Given the stresses of everyday life, that's not all bad. Nonetheless, the feeling is inescapable that the tendency — at individual, community and national levels — to treat important issues in a frivolous and dismissive manner has hurt nation-building in many respects.

Take the traffic ticket amnesty, which ended this week, as an example. Readers would mostly have chuckled on digesting Miss Racquel Porter's story on calls by some motorists for an extension. Her description of one taximan “clutching a pile of papers” being told that he owed $100,700 possibly elicited guffaws from some readers.

Yet, this is no laughing matter.

Many outsiders will probably wonder how it was that the Jamaican authorities allowed unpaid traffic tickets to reach in the region of billions of Jamaican dollars.

The short answer is slackness born of an inadequacy of serious endeavour and capacity, which plagues structures of authority in this country.
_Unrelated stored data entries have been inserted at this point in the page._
Calculated properties

[PBE+D3(BJ)] CuGaO2 in I4mm: volume = 13 Å³/atom; vs lab value: CuGaO2 (R-3m): volume = 11.32 Å³/atom (diffraction)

Calculated properties

According to PBEsol+D3(BJ), BaCa$_5$Si$_2$O$_2$ in #44 (remark: doubtful: it includes the strain energy of another functional's geometry) has a ΔE$_{mix}$ vs. Imma Ca$_3$SiO and Imma Ba$_3$SiO of 65.03 meV/atom.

formula; space group; case; functional; remark; result; measured
PdCu2Al; P4/mmm, tetragonal; -; r²SCAN; without LO-TO splitting; maximum zone-center phonon frequency (no LO-TO splitting) 281 1/cm; -
Cd2Zn3O5; R3m, rhombohedral; -; rVV10; -; calculated energy gap 0.0 eV; Cd0.4Zn0.6O (alloy, wurtzite, P63mc): optical gap = 2.95 eV (direct, electrodeposited polycrystalline film, optical transmission)
CaTiV2O8; I-4m2; -; r2SCAN+D3(BJ); -; calculated minimum direct energy gap 2.038 eV; -
P2Se; P21/m; -1.5% biaxial strain in the (001) plane; rVV10; -; average volume per atom 22 A^3/atom; -
rock-salt BaSe; Fm-3m; -; GGA-PBEsol; -; average volume per atom 35 A^3/atom; volume = 35.94 Å³/atom (diffraction)
RbLiWO4; I-4; -; r²SCAN; -; "wavenumber of the lowest-lying optical phonon at the Brillouin zone centre (negative if imaginary) 74.52 1/cm; ε∞ (isotropic average) 2.452; n∞ (orientational average) 1.566; birefringence Δn (ne − no) 0.006"; -
Mg3MoP4; Pmn21, orthorhombic; +0.5% [100] uniaxial strain; GGA-PBEsol; -; wavenumber of the lowest-lying optical phonon at the Brillouin zone centre (negative if imaginary) 45.91 1/cm; -
InAl3Sb4; Pmm2, orthorhombic; -; HSE; -; calculated minimum direct energy gap 1.611 eV; -
Zn2SSe; I-42d, tetragonal; -; DD-RSH-CAM; -; calculated energy gap 3.3 eV; -
CaCdAl8O14; C2; -; GGA-PBEsol; -; static relative permittivity 18; -
LiTaPtHg; F-43m; -; r²SCAN; -; electron effective mass 1.93 mₑ; -
TaPdGe; P-6m2, hexagonal; -; SCAN+rVV10; -; ΔEf -0.4 eV/atom; -
Rb2CaBrClI2; Immm, orthorhombic; -; SevenNet-0 (machine-learned potential); -; highest phonon frequency at q = 0 for the cell used in the calculation 242.9 1/cm; -
Pb6S2Se3Te; P2/m; -; r²SCAN; doubtful; electron effective mass 0.15 mₑ; -
La2RhNiB2N2; P-4m2, tetragonal; -; SevenNet-0 (machine-learned potential); without LO-TO splitting; maximum zone-center phonon frequency (no LO-TO splitting) 1022 1/cm; -
cubic boron arsenide; -; -; r²SCAN; -; calculated energy gap 1.4 eV; band gap = 1.82 eV (cubic (zinc blende), single crystal, 300 K, UV-visible absorption)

Within r2SCAN with HSE06 band edges, Ba vacancy in Ba2TiOF6 [Cc] (site 4a at 0 0.12 0, in the growth that favours it most) (remark: further charges may be stable) is found to have a formation energy with Fermi level in mid gap of 2.85 eV.
the NdCr₄Al₈ (110) surface [I4/mmm, No. 139] (outermost layer 2 Al, subsurface 2 Al and 2 Cr) was studied in DFT (r2SCAN), where its work function equals 4.14 eV.
As measured, Mg5(BO3)3F (Pnma) has a density of 3.1 g/cm³ (calculated from X-ray cell, X-ray diffraction). Within DFT (r2SCAN), Mg₅(BO₃)₃F [Pnma, No. 62] is found to have an energy above hull of 0.0 meV/atom, a cohesive energy of 5.95 eV/atom and a density of 3.12 g/cm³.
The (010) surface of CuScSnSeS2 [Cmcm] (ending in Sn over 2 S, from the bulk band edges) was studied in hybrid DFT (HSE06), where its ionization energy equals 4.77 eV.
A N substitutional on O (NO) in BTO [C222₁, No. 20] (Wyckoff position 8c at (0.25, 0.08, 0.08)) was studied in r2SCAN with HSE06 band edges (remark: further charges may be stable), where its transition level above valence band (+3/+2) equals 1.12 eV, its transition level below conduction band (+3/+2) equals 2.48 eV, its transition level above valence band (+2/-1) equals 1.45 eV and its transition level below conduction band (+2/-1) equals 2.15 eV.
Within r2SCAN with HSE06 band edges, an O substitutional on P (OP) in BeGeP₂ [I4̄2d, No. 122] (under the most favorable growth conditions for the defect) is found to have a formation energy with Fermi level in mid gap of 3.53 eV.
Within DFT (r2SCAN), the B35 CoSn (0001) surface (outermost layer 2 Sn, subsurface Co₃Sn) is found to have a work function of 4.45 eV.
the Rb₂AgVS₄ (001) surface [Fddd, No. 70] (outermost layer Rb, subsurface 2 S) was studied in r2SCAN+rVV10, where its surface energy equals 0.22 J/m2.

First-principles data

## IrGe2 in C2/m
DFT (r2SCAN) results
bulk modulus: 162 GPa

## B11 ZrAg in P4/nmm
DFT (r2SCAN) results
bulk modulus: 115 GPa

## Mg2Ga5 in I4/mmm
DFT (r2SCAN) results
bulk modulus: 63 GPa

## SrCoIn5 in P4/mmm
DFT (r2SCAN) results
bulk modulus: 52 GPa

## Pb$_4$P$_6$N$_{12}$S in I-43m
DFT (r2SCAN) results
bulk modulus: 155 GPa

## Y$_3$CoIn in P-1
DFT (r2SCAN) results
bulk modulus: 54 GPa

## Ca$_2$RhIn$_3$ in P6$_3$/mmc
DFT (r2SCAN) results
bulk modulus: 66 GPa

## NbIrSe$_4$ in Pmn2$_1$
r2SCAN+rVV10 results
bulk modulus: 45 GPa

## Ba$_2$Ga$_3$Al$_5$ in P-4m2
DFT (r2SCAN) results
bulk modulus: 55 GPa

## KHg(SCN)$_3$ in P2$_1$/m
DFT (r2SCAN) results
bulk modulus: 13 GPa

## C$_8$H$_5$F$_3$N$_2$ in P3$_2$
r2SCAN+rVV10 results
bulk modulus: 11 GPa

## AgNiTe in F-43m
DFT (r2SCAN) results
bulk modulus: 95 GPa

## Mg2NiPdAs2 in Ibam
DFT (r2SCAN) results
bulk modulus: 94 GPa

## Cr$_2$ZnC in P6$_3$/mmc
DFT (r2SCAN) results
bulk modulus: 150 GPa

## CaAu$_2$Zn$_6$ in P4/mmm
DFT (r2SCAN) results
bulk modulus: 84 GPa

## Pd$_5$Pt in Cmmm
DFT (r2SCAN) results
bulk modulus: 196 GPa

## Tm$_2$Mo$_3$Si$_4$ in P2$_1$/c
DFT (r2SCAN) results
bulk modulus: 171 GPa

## ScHf$_3$Ru$_4$ in Pmmm
DFT (r2SCAN) results
bulk modulus: 197 GPa

## Zn$_2$(O$_2$)F$_4$ in C2/m
r2SCAN+rVV10 results
bulk modulus: 22 GPa

## MgPd$_4$Bi in C2/m
DFT (r2SCAN) results
bulk modulus: 125 GPa

## warwickite-type MgFeO(BO$_3$)
r2SCAN+U results
bulk modulus: 156 GPa

## CsSi2BO6 in I41/acd
DFT (r2SCAN) results
bulk modulus: 94 GPa

## ZrMoCr in Imma
DFT (r2SCAN) results
bulk modulus: 148 GPa

## LaYO$_2$Te in I4mm
DFT (r2SCAN) results
bulk modulus: 78 GPa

Computed values

formula  system  functional  remark  log10 of the uptake rate on Ru(0001) over that on fluorinated SiO2 (150 °C)  log10 of the uptake rate on Ru(0001) over that on fluorinated SiO2 (250 °C)  log10 of the uptake rate on Ru(0001) over that on fluorinated SiO2 (350 °C)
bare Ru(0001) versus amorphous SiO2 with 4.1 F per nm²  initial uptake of tricarbonyl(trimethylenemethane)ruthenium after the inhibitor (dimethylamino)trimethylsilane (100 Pa; a full layer wherever it stays), precursor at 10 Pa  transition-state theory on r²SCAN+rVV10 (no better than guessing on published processes)  this method missed its lab check on sticking probabilities; first steps on ideal surfaces, not a film's selectivity; one patch of a glass that a learned potential made; the slab has a lower form; this approach missed its lab check on selectivity; uptake on Ru(0001) is rough; uptake on fluorinated SiO2 is rough  6.8  5.1  4.0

Knowledge of that absence of rigour, allied to the tendency by many individuals to try to beat the system no matter what, explains traffic ticket delinquency.

Simply put, down the years many Jamaican motorists have found that they can ignore traffic tickets with no negative consequences. And even if something goes wrong they are convinced that 'Anancyism', 'ginnalship' and 'straight up' bribery will get them out of trouble.
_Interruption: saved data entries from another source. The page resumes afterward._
Calculated properties

DFT (PBE) predicts that Mg<sub>7</sub>SeTe<sub>6</sub> (space group R-3m, #166) (ε<sub>biax</sub> = +2.4% in the (0001) plane) has a hole mass (harmonic mean over directions) of 0.262 m_e, an energy relative to the unstrained cell of 8.760 meV/atom and a mean in-plane stress, positive in tension of 2.203 GPa.
non-SCC DFTB+LJ (tight binding) predicts that h-BN (space group P6<sub>3</sub>/mmc, #194) (uniaxially strained by +0.8% along [11-20]) (remark: doubtful) has a hole mass (harmonic mean over directions) of 0.963 m_e.
DFT-LDA gives CdSnO<sub>2</sub> (space group P4/nmm, #129) (under 1 GPa) a hole mass (harmonic mean over directions) of 0.830 m_e.
DFT (PBE) predicts that MgTiO<sub>3</sub> (space group R-3, #148) (fixed MnTiO<sub>3</sub> cell) (remark: doubtful) has a hole mass (harmonic mean over directions) of 2.456 m_e.
DFT (PBEsol) predicts that Sn<sub>2</sub>SiGeO<sub>8</sub> (space group Immm, #71) (ε<sub>biax</sub> = +1% in the (001) plane) has a hole mass (harmonic mean over directions) of 1.403 m_e.
LAK gives K<sub>2</sub>AuInCl<sub>6</sub> (space group Fm-3m, #225) (remark: doubtful) a hole mass (harmonic mean over directions) of 0.672 m_e.
DFT (PBEsol) predicts that Ga<sub>2</sub>ScAlN<sub>4</sub> (space group R3m, #160) has a hole mass (harmonic mean over directions) of 0.680 m_e.
rev-vdW-DF2+U predicts that BaSrZr<sub>2</sub>O<sub>6</sub> (space group Pmm2, #25) (remark: doubtful) has a hole mass (harmonic mean over directions) of 1.372 m_e.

With r2SCAN+D3(BJ), we obtain for chromium on the platinum site in PtBr2I2 [C2/m] (1 in 5) a length of lattice vector a of 8.297 Å, a b of 9.106 Å, a unit-cell parameter c of 3.961 Å, an average bond length at the dopant site (6 nearest neighbors) of 2.646 Å and a volumetric strain based on volume per atom of -0.448 %.

Calculations on Ga2Au2MgSr [C2/m] with r2SCAN yield a length of lattice vector a of 7.718 Å, a b of 4.461 Å, a unit-cell parameter c of 7.455 Å, a ρ of 8.350 g/cm3, an average nearest-neighbor distance of 2.772 Å and an average distance between Au and its 3 nearest neighbours of 2.575 Å.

Simulation summary

manganese nickel tin germanide Mn5NiSnGe [Amm2, #38], uniaxial strain ε = -1.5% along [001] / DFT-PBE / maximum distance from Ni to its first-shell neighbors 2.770 angstrom / mean transverse normal strain 0.433 %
DFT results

| Crystal | System | Functional | Remark | Arrhenius E_des for intact molecular desorption at 250 °C [eV] | log10 k_des (k_des in s⁻¹) for desorption of the intact molecule at 150 °C | log10 k_des (k_des in s⁻¹) for desorption of the intact molecule at 250 °C | log10 k_des (k_des in s⁻¹) for desorption of the intact molecule at 350 °C |
|---|---|---|---|---|---|---|---|
| amorphous SiO2 with 4.1 OH/nm² | dimethylbis(methylcyclopentadienyl)hafnium adsorbed on a full inhibitor layer of bis(dimethylamino)dimethylsilane (bound by SiMe2(NMe2)2 + H* → SiC4H12N* + C2H7N; 2.1 per nm²), supercell area of 1.45 nm² | transition-state theory on ωB97M-V//r2SCAN+rVV10 | not checked against measurements; one patch of a glass that a learned potential made; the slab has a lower form; with estimated vibrations | 0.90 | 7.7 | 9.7 | 11.1 |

We recall the complaint from Deputy Commissioner of Police Clifford Blake earlier this year that in one case a motorist had accumulated 1,402 traffic tickets since 2006. There were other cases of motorists having piled up over 1,000 tickets yet they continued to hold drivers' licences and receive motor vehicle insurance, Mr Blake said then.

That so many have come forward over the three-month amnesty period — we are now hearing that in excess of $470 million has been collected by tax authorities are perhaps a sign that a considerable number of habitual delinquents now believe those in charge are finally getting serious.
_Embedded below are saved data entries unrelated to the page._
DFT results

ZnInGaO4 (indium gallium zinc oxide) (R3m, rhombohedral), Fe_Ga, ordered supercell, q = 0, 5 unpaired spins by r2SCAN meta-GGA -> smallest eigenvalue of the on-site force-constant matrix of Fe 15.1 eV/Å², middle eigenvalue of the on-site force-constant matrix of Fe 19.5 eV/Å², on-site spring constant k_max of iron in the direction of greatest stiffness 19.5 eV/Å²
Computed values

## cubic SnBaO3, initial space group R3m
GGA-PBEsol results
formation energy: -2.3 eV/atom

## rutile-type MoO2
GGA-PBEsol results
remark: doubtful: it includes the strain energy of another functional's geometry
formation energy: -2.0 eV/atom
lab value: formation enthalpy = -130 kcal/mol, or -1.879 eV/atom (tetragonal, TiO2 type, 298 K)

## monoclinic SnZrHf2O8 (C2/m)
r2SCAN+rVV10 results
remark: doubtful: it includes the strain energy of another functional's geometry
formation energy: -3.3 eV/atom

## Ti4CN3 (C2/m)
GGA-PBEsol results
remark: doubtful: it includes the strain energy of another functional's geometry
formation energy: -1.9 eV/atom

## tetragonal ordered Sn0.5Ge0.5O (P4/nmm)
rev-vdW-DF2 results
formation energy: -1.3 eV/atom

## cubic ordered Sr0.5Ca0.5Pt3O4 (Pm-3)
GGA-PBEsol results
formation energy: -1.2 eV/atom

## orthorhombic ordered Ge0.375Si0.625 (Cmm2)
DFT-LDA results
remark: doubtful: it includes the strain energy of another functional's geometry
formation energy: 0.0 eV/atom

## trigonal GeSn2S3Se3 (P3m1)
PBE+D3(BJ) results
formation energy: -0.4 eV/atom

First-principles data

o-HfO2 [No. 29] (ε_[100] = +1%, uniaxial) was studied in PET-OMAD-S (machine-learned potential), where its volume per atom equals 11 A^3/atom. Experiment gives unstrained HfO2 (P21/c) a volume of 11.53 Å³/atom (diffraction).
In2Ga3As3P2 [No. 160] was studied in PET-OMat-S (machine-learned potential), where its E_form equals -0.3 eV atom⁻¹.
Within DFT (PBEsol), TiCrN2 [Fd-3m] is found to have an E_form of -1.3 eV atom⁻¹.
SrMg2Pb [P4/mmm] was studied in DFT (PBEsol), where its electronic density of states near the Fermi level (within about 0.2 eV) equals 0.511 states/eV per atom and its mean Fermi velocity ⟨vF⟩ equals 6.431 10⁵ m/s.
Within DFT (LDA), Ga2TeSe [P-6m2] (-1.2% biaxial strain in the (0001) plane) (remark: without LO-TO splitting) is found to have a highest-frequency Γ mode without LO–TO splitting of 303 cm^-1.
Within LDA+SOC, fcc Au (at a pressure of 4 GPa) is found to have an electronic density of states near the Fermi level (within about 0.2 eV) of 0.294 states/eV per atom and a mean Fermi velocity ⟨vF⟩ of 12.98 10⁵ m/s.
Within DFT (r2SCAN), SnSiC2 [P3m1] (remark: without LO-TO splitting) is found to have a highest-frequency Γ mode without LO–TO splitting of 806 cm^-1.
Within DFT (PBEsol), Cu3Mn3PSb2 [No. 156] is found to have an E_form of 0.2 eV atom⁻¹.
Within DFT (PBE), cubic BaRuO3 (remark: doubtful) is found to have a magnetic moment of 0.3 Bohr magnetons per atom. In the lab, it shows a saturation moment per atom of 0.16 μB (3C cubic perovskite).
MgSe2O5 [C2/c] was studied in SevenNet-l3i5 (machine-learned potential), where its volume per atom equals 14 A^3/atom.
FePdAgIn [No. 216] (at a pressure of 2 GPa) was studied in AM05, where its magnetic moment equals 0.8 Bohr magnetons per atom.
Li5TaS5 [No. 12] was studied in DFT (PBE), where its computed bandgap energy equals 0.9 eV.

Hopefully, any such recognition will translate to improved behaviour on the roads by those motorists — not least drivers of public passenger vehicles — who often seem to believe they are a law unto themselves.

Of course, there are many other areas of obvious social delinquency with which national and local authorities should treat. Not all can be easily addressed.

Surely, though, the illicit dumping and littering of garbage are matters the authorities, with the help of the police, should see as priority. Laws and penalties governing such offences are perhaps not as strict as they should be. The trouble, we find, is that such offences are perceived as minor — not worthy of time and effort from law enforcement.

Yet building a culture of law and order in Jamaica can't just be about reducing murders, robberies, rape, and so forth, absolutely critical though that is.

The truth is that Jamaicans and their Government will never be able to deal with the big problems of law and order if they can't resolve the small ones.